There’s still time to avoid another losing legal battle at the OAH

Posted

An administrative law judge found merit in arguments that the St. Louis County School District filed an incomplete and inadequate campaign finance report.

Although the judge’s decision doesn’t declare the district guilty, it means the judge found sufficient evidence to support the charge. It should be enough to encourage the district to file an amended report. Otherwise, the district will likely find itself on the losing end of another OAH decision, and being ordered to produce a new report anyway.

The board’s last appearance before at the OAH should give them pause. Just as complainants originally alleged, a three-judge panel found that the district had used misleading and outdated information to promote the passage of a $78.8 million bond referendum. And although the district avoided any financial penalty from the state, the fight cost them hundreds of thousands of dollars in legal fees. The district was also reprimanded for its actions and ordered to file a campaign finance report.

That brings us to the current situation. The district’s report was woefully inadequate, failing to include numerous campaign expenses incurred by the district in the run-up to the referendum and failing to identify the source of funding for their campaign. Johnson Controls Inc.’s role in influencing how the referendum was portrayed and sold to the public was virtually non-existent in the report filed by the district.

In addition, the district excluded the services of public relations firm Himle-Horner and Decision Resources, which conducted opinion polling and used the results to guide district officials on how to best frame their arguments in favor of the referendum. This is all routine stuff for political campaigns, and under Minnesota law, such campaigns are required to report those expenditures. The school district is equally obligated, yet refuses to reveal them.

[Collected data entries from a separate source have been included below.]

O 2.89 17.766 12.932
O 1.431 21.689 12.909
O 1.802 3.41 13.163
O 0.536 7.346 13.301
O -0.515 17.465 13.299
O 2.545 25.535 13.337
Hf 1.603 29.738 13.312
O 6.217 2.858 13.606
Tl 4.861 15.484 13.589
O 3.591 30.154 13.636
O 2.679 0.842 13.702
Hf 0.784 1.598 13.666
O 1.57 11.153 13.678
Tl 1.409 15.512 13.749
O 4.7 19.842 13.66
O 0.053 28.138 13.732
Hf 5.486 29.398 13.672
Hf 4.667 1.257 14.026
O 3.725 5.461 14.001
O 6.785 13.53 14.038
O 5.734 23.65 14.036
O 4.468 27.585 14.174
O 4.838 9.306 14.429
O 3.379 13.229 14.405
Ta 6.396 18.926 14.499
Hf 4.664 21.889 14.545
O 2.816 23.163 14.457
O 6.567 0.432 14.633
Hf 5.62 4.644 14.606
O 1.116 19.33 14.557
Hf 3.173 18.802 14.685
O 6.531 21.013 14.721
O 0.317 5.067 14.913
Hf 3.776 7.5 14.948
O 1.914 8.793 14.893
O 4.828 17.652 14.936
Hf 1.23 21.479 14.904
O 0.316 25.733 14.873
O 4.073 3.044 15.022
Hf 2.209 4.304 14.962
O 5.662 6.738 15.023
Hf 0.36 7.167 15.32
O 1.38 29.593 15.323
O 6.748 11.295 15.369
O 3.124 20.784 15.421
O 1.197 2.486 15.467
Hf 2.217 24.911 15.47
Hf 6.096 24.579 15.842
O 4.21 25.341 15.767
Hf 0.369 27.775 15.828
O 5.799 29.034 15.768
O 5.044 14.426 15.854
O 0.664 23.285 15.898
O 2.26 27.012 15.877
O 2.414 12.164 7.891
O 0.41 23.819 7.993
O 6.864 9.278 8.356
O 5.081 11.831 8.447
O 4.276 23.417 8.367
O 1.413 27.395 8.371
O 3.325 9.188 8.679
Hf 2.201 23.014 8.668
O 5.756 26.755 8.786
Hf 0.402 25.839 8.905
O 0.769 21.433 8.959
Hf 6.247 22.492 9.035
Hf 1.363 8.618 9.144
Ta 3.294 11.267 9.099
O 2.352 24.946 9.122
O 3.441 29.523 9.314
Hf 6.618 11.052 9.394
O 5.069 20.926 9.396
Hf 4.362 25.31 9.397
O -0.16 7.014 9.459
Hf 5.322 8.019 9.451
O 5.403 2.314 9.737
O 1.364 10.538 9.694
Tl 4.936 14.482 9.65
O 4.056 6.579 9.854
O 6.147 24.398 9.946
Hf 5.232 28.703 9.885
O -0.012 29.212 9.868
Tl 1.423 14.391 9.955
O 3.351 16.396 10.003
O 2.512 1.63 10.073
Hf 1.881 28.357 10.093
Hf 4.508 0.68 10.209
O 5.415 30.784 10.173
O 5.311 9.941 10.345
O 1.093 18.73 10.268
O 3.715 27.081 10.308
O 3.364 12.572 10.575
O 2.283 22.578 10.572
Hf 1.109 0.19 10.68
O 0.173 4.35 10.683
O 0.747 26.577 10.719
O 1.36 8.182 11.031
O -0.405 12.309 10.966
Ta 2.773 17.795 11.043
O 4.921 18.281 10.97
Hf 1.115 20.782 10.988
O -0.703 22.113 11.036
Hf 1.974 3.541 11.184
O 2.972 19.928 11.183
O 1.886 30.304 11.226
Hf 4.926 20.437 11.311
Hf -0.413 17.82 11.356
O 4.005 24.68 11.381
O 2.265 6.316 15.956
Hf 1.344 10.559 16.027
Hf 6.683 13.176 15.982
O 4.383 0.691 16.112
O 3.297 11.068 16.155
Hf 4.296 27.455 16.153
O 6.973 8.882 16.302
Hf 5.155 10.213 16.35
Ta 3.496 13.2 16.295
O 4.909 22.814 16.306
O 1.349 12.715 16.367
O 6.675 18.687 16.372
O 5.522 4.419 16.619
O 6.096 26.645 16.654
Hf 5.161 30.806 16.658
O 3.987 8.418 16.765
O 2.906 18.424 16.763
O 2.554 3.915 17.029
O 0.958 21.055 16.992
O 5.177 12.266 17.07
Hf 1.762 30.316 17.129
O 0.854 0.212 17.165
Hf 4.388 2.639 17.245
O 2.919 14.599 17.334
O 3.757 29.366 17.264
O 0.122 6.598 17.392
Tl 4.847 16.604 17.383
O 6.281 1.784 17.47
Hf 1.038 2.292 17.452
O 2.214 24.417 17.483
O 4.906 20.457 17.643
O 0.866 28.682 17.6
Tl 1.333 16.513 17.687
Hf 1.908 5.686 17.941
O 1.2 10.07 17.941
Hf -0.349 19.943 17.944
Hf 0.948 22.977 17.887
O 6.43 23.982 17.879
O 2.828 1.472 18.024
O 3.918 6.05 18.216
Ta 2.975 19.729 18.239
Hf 4.906 22.378 18.194
Hf 0.022 8.504 18.303
Hf 5.868 5.157 18.433
O 5.501 9.563 18.379
O 0.513 4.241 18.552
Hf 4.069 7.981 18.67
O 2.944 21.808 18.658
O 1.189 19.165 18.891
O 4.856 3.601 18.967
O 1.994 7.579 18.971
O -0.594 21.718 18.981
O 5.86 7.176 19.345
O 3.856 18.832 19.446

A (111) slab (54 Hf, 126 O, 6 Ta and 6 Tl atoms), relaxed in r2SCAN with the first 80 atoms held:
192
Lattice="7.2376 0 0 -2.0503 29.5892 0 0 0 26.4773" pbc="T T F"
Ta 4.525 17.49 11.145
O 5.983 9.942 11.247
O 2.75 16.849 11.245
O 0.035 24.147 11.157
Hf 4.687 11.613 11.266
O 3.691 19.409 11.35
O -0.653 12.471 11.355
O -0.32 21.541 11.353
O 5.779 7.375 11.479
O 1.768 9.507 11.482
O -1.126 16.445 11.477
O 2.708 12.067 11.587
Hf 0.771 17.303 11.566
O -0.525 18.974 11.584
O 5.423 4.769 11.675
Ta 0.933 11.426 11.686
Hf 3.91 6.428 11.796
O 5.176 2.148 11.945
O 1.055 4.113 11.903
Hf 0.039 5.993 12.017
O 2.762 29.107 12.126
O 1.913 6.762 12.193
Hf 3.289 1.164 12.252
O 2.512 26.475 12.399
O -1.62 28.43 12.356
Hf 6.669 0.724 12.477
O 2.147 23.833 12.586
O 1.31 1.458 12.699
Hf 0.625 25.491 12.708
O 5.033 23.183 12.822
O 3.878 8.274 12.916
O 1.906 21.18 12.855
Hf 4.009 25.053 12.934
Hf 5.721 9.065 13.119
Tl 2.831 14.416 13.14
O 1.457 18.555 13.124
O -1.354 25.792 13.149
O 0.896 16.081 13.183
O 4.374 17.796 13.172
Hf 0 20.243 13.158
O 3.238 3.012 13.328
Hf 1.885 8.561 13.319
O 4.749 11.008 13.305
O 0.989 12.723 13.294
Tl -0.946 14.388 13.337
O 0.428 10.248 13.354
Hf 3.401 19.738 13.358
Hf 5.114 3.751 13.543
O -0.021 7.623 13.622
O 5.245 20.53 13.561
O 4.089 5.621 13.656
Hf 1.26 3.312 13.769
O 0.575 27.345 13.778
O -0.262 4.971 13.892
Hf 2.454 28.08 14
O 3.504 0.374 14.121
O 6.61 2.329 14.078
Hf -1.404 27.64 14.225
O -0.029 22.042 14.284
O 4.31 29.286 14.351
Hf 1.846 22.811 14.46
O 3.946 26.656 14.532
O 0.83 24.691 14.574
Hf 5.213 22.376 14.681
Ta 0.952 17.378 14.791
O 3.699 24.035 14.802
O 2.409 9.83 14.893
Hf 1.113 11.5 14.911
O -0.824 16.737 14.89
O 3.01 12.359 15
O 0.117 19.297 14.995
O 3.344 21.429 14.998
O 2.205 7.262 15.125
O 5.432 9.394 15.128
O 2.538 16.333 15.123
O 6.372 11.954 15.233
Hf 4.435 17.191 15.212
O 3.139 18.862 15.23
O 1.849 4.657 15.32
Ta 4.597 11.314 15.332
O 2.25 17.08 7.133
O -1.147 17.179 7.066
Ta 0.563 17.78 7.659
O 0.237 19.57 7.716
Hf 4.209 17.589 7.854
O 3.382 19.387 7.862
O 2.128 7.803 7.954
O 1.789 5.223 8.071
O 5.519 7.262 8.159
Hf 0.362 6.798 8.33
O 1.504 2.336 8.364
O 4.808 4.633 8.37
Hf 3.585 6.192 8.505
O -0.899 29.408 8.531
O 4.919 1.773 8.67
Hf 6.957 1.362 8.78
O -1.144 26.585 8.822
O 2.046 28.796 8.782
Hf 2.986 0.852 8.95
O -1.542 24.083 8.985
O 1.342 23.402 9.175
Hf 4.306 25.635 9.219
O 2.259 25.99 9.162
Tl -0.994 14.399 9.283
O 5.484 21.271 9.308
O 0.187 8.483 9.39
O 4.273 16.36 9.363
Hf 0.334 25.111 9.376
Hf 2.092 9.416 9.523
O 0.59 17.699 9.507
O 5.133 18.649 9.522
O 4.05 10.177 9.622
Hf 3.652 20.346 9.557
O 1.146 11.113 9.68
Tl 2.558 14.277 9.669
Hf -0.294 19.97 9.74
O 6.847 3.101 9.8
Hf 1.483 3.926 9.791
Hf 5.413 8.644 9.801
O 1.612 20.621 9.922
Hf 4.851 3.515 10.017
O 0.306 5.766 9.994
O 3.62 7.619 10.029
O 4.497 13.145 10.013
O 4.181 27.408 10.208
O 3.241 5.095 10.282
Hf -1.171 28.189 10.252
O 3.027 2.461 10.384
O 6.952 0.437 10.473
Hf 2.193 27.799 10.48
O 3.539 22.206 10.569
Hf 5.423 22.918 10.723
O 0.586 29.444 10.736
O 0.369 26.764 10.844
Hf 1.562 22.521 10.939
O 4.332 24.79 10.952
O 4.79 4.013 15.525
Hf 0.322 6.282 15.538
O 1.516 2.04 15.633
O -0.752 28.949 15.741
Hf 3.7 5.886 15.754
O 5.583 6.598 15.908
Hf 6.93 1.005 15.997
O 2.171 28.367 16.004
O -1.142 26.343 16.094
Hf 3.056 0.615 16.226
O -1.356 23.709 16.195
O 4.942 1.396 16.27
O 5.502 21.185 16.448
O 4.625 15.659 16.465
O 1.578 23.038 16.484
Hf 4.271 25.289 16.46
O 0.273 8.182 16.555
Hf 2.179 8.834 16.737
Hf 3.709 20.16 16.676
Hf 0.402 24.878 16.686
O 2.275 25.702 16.678
Tl -0.673 14.527 16.808
O 0.739 17.691 16.798
Hf 5.471 8.458 16.92
O 5.072 18.627 16.856
O 3.989 10.154 16.955
O 1.295 11.105 16.971
Hf -0.207 19.388 16.955
Hf 1.551 3.693 17.101
O 4.85 12.444 17.115
O 1.698 20.321 17.088
O 3.638 7.533 17.17
Tl 2.878 14.404 17.194
O 6.863 2.814 17.315
Hf 4.816 3.168 17.258
O 0.542 5.401 17.302
O 3.427 4.721 17.492
Hf -1.101 27.952 17.528
O 7.076 0.007 17.695
O 3.028 2.219 17.656
Hf 2.166 27.442 17.698
O 4.204 27.031 17.807
O 0.734 28.985 17.946
Hf 5.537 22.612 17.972
Hf 1.522 22.006 18.147
O 4.314 24.171 18.107
O 0.38 26.468 18.113
O 3.604 21.542 18.318
O 0.096 23.581 18.406
O -0.243 21 18.523
O 5.74 9.417 18.616
Hf 4.913 11.215 18.623
O 1.648 9.234 18.761
Ta 1.322 11.024 18.818
O -0.366 11.724 19.345
O 3.031 11.625 19.411

A (101) slab (54 Hf, 126 O, 6 Ta and 6 Tl atoms), relaxed in r2SCAN:
192
Lattice="5.1698 0 0 -2.1356 29.8868 0 0 0 30.4729" pbc="T T F"
O 3.379 13.112 7.538
O 3.645 7.369 7.838
O 3.808 4.51 7.893
O 4.255 10.248 7.866
O 4.09 1.726 7.953
O 1.549 28.867 8.04
O 2.104 26.159 8.117
O 1.447 23.473 8.178
Tl 0.267 14.47 8.277
O 2.104 20.773 8.271
O 1.343 18.043 8.378
Ta 3.402 11.759 8.705
Hf 2.893 5.945 8.927
Hf -0.397 8.587 8.921
Hf 4.827 3.257 8.981
Hf 3.006 0.552 9.057
Hf 2.729 27.766 9.117
Hf 2.699 22.436 9.239
Hf 0.865 25.103 9.171
Hf 0.804 19.765 9.281
O 1.07 6.944 9.418
O 1.319 4.417 9.724
Hf 2.528 17.203 9.714
O 1.382 1.802 9.77
O 1.848 12.024 9.754
O -0.829 29.044 9.836
O 1.25 9.5 9.883
O -0.596 12.578 9.941
O -0.729 26.389 9.9
O -0.765 21.064 10.027
O -0.87 23.727 9.974
O -1.135 15.932 10.143
O 3.963 9.907 10.342
O -0.986 18.43 10.267
O 3.938 4.64 10.404
O 3.774 7.269 10.391
O 3.907 1.997 10.457
O 1.834 29.241 10.521
O 1.812 23.956 10.636
O 1.769 26.598 10.58
O 1.735 21.332 10.701
O 1.32 16.118 10.826
O 1.701 18.746 10.823
Hf 0.439 11.076 10.937
Hf 0.29 5.933 11.092
Hf 2.386 3.283 11.192
Hf 0.318 0.644 11.252
Hf 2.506 8.703 11.266
Hf 0.257 27.884 11.323
Tl 2.928 13.998 11.44
Hf 3.339 25.236 11.38
Hf 3.273 19.969 11.541
Hf 0.231 22.591 11.455
Ta -0.114 17.105 11.647
O 1.736 5.02 12.205
O 1.019 7.639 12.15
O 0.947 2.38 12.274
O 1.858 10.46 12.311
O -0.356 29.636 12.324
O -1.203 26.99 12.382
O -1.192 21.656 12.541
O -0.38 24.336 12.455
O 4.35 11.453 12.592
O -0.532 18.903 12.611
O 3.794 16.284 12.738
O 3.525 3.323 12.949
O 4.338 6.036 12.878
O 3.687 8.816 12.932
O 4.382 0.668 13.017
O 2.232 25.269 13.133
O 1.371 27.905 13.078
O 1.378 22.631 13.187
O 1.165 17.206 13.253
O 2.134 19.98 13.263
Tl 0.307 13.625 13.831
Hf 2.901 5.086 13.918
Hf -0.055 7.715 13.91
Ta 3.236 10.62 13.863
Hf -0.152 2.437 14.012
Hf 2.875 27.035 14.14
Hf 0.755 29.678 14.071
Hf 0.747 24.389 14.202
Hf 0.657 19.054 14.286
Hf 2.842 21.747 14.289
Hf 2.699 16.483 14.511
O 1.451 6.354 14.783
O 1.416 8.955 14.799
O 1.831 11.542 14.814
O 1.417 1.091 14.913
O 1.34 3.726 14.859
O -0.731 25.684 15.029
O -0.805 28.33 14.976
O -0.804 11.788 15.125
O -0.783 20.351 15.138
O -0.813 23.019 15.105
O 4.103 9.273 15.235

Part of the blame stems from the district’s faulty interpretation of the OAH’s directive to file a campaign finance report. The district apparently operates under the assumption that they were only required to report those expenses that could be construed as promoting the referendum’s passage.

But no such language exists the court order issued by the OAH judges back in May and, more importantly, no such language exists in state law. That means all campaign-related expenses, from political consultants to legal fees to staff time devoted to the campaign, must be included in the report.

No doubt there are some who will quibble that the referendum is old news and question why the complainants pursued an accounting of the district’s expenses. But this is a matter of following the law. The district was ordered to file a report and they should be held to the same standards as any campaign, whether it be for a candidate or a cause.

Just as critically, the district’s residents deserve to know how many of their tax dollars were spent on the referendum campaign, and where the money went.

At the same time, all parties can agree too much effort and tax dollars have already been spent on this matter. The district has an opportunity to put an end to this battle by simply abiding by the law and its court order and filing an amended campaign finance report as soon as possible. That would instantly satisfy the complainants in this dispute, who have been entirely open with the district about their concerns, and gave the district months to produce an amended report before filing their complaint.

District officials shouldn’t have to learn every lesson the hard way. And they certainly shouldn’t have to keep learning the same lessons over and over.

There’s an easy and very inexpensive conclusion to this matter. The district simply needs to be willing to do the right thing. File the appropriate report, and be done with this.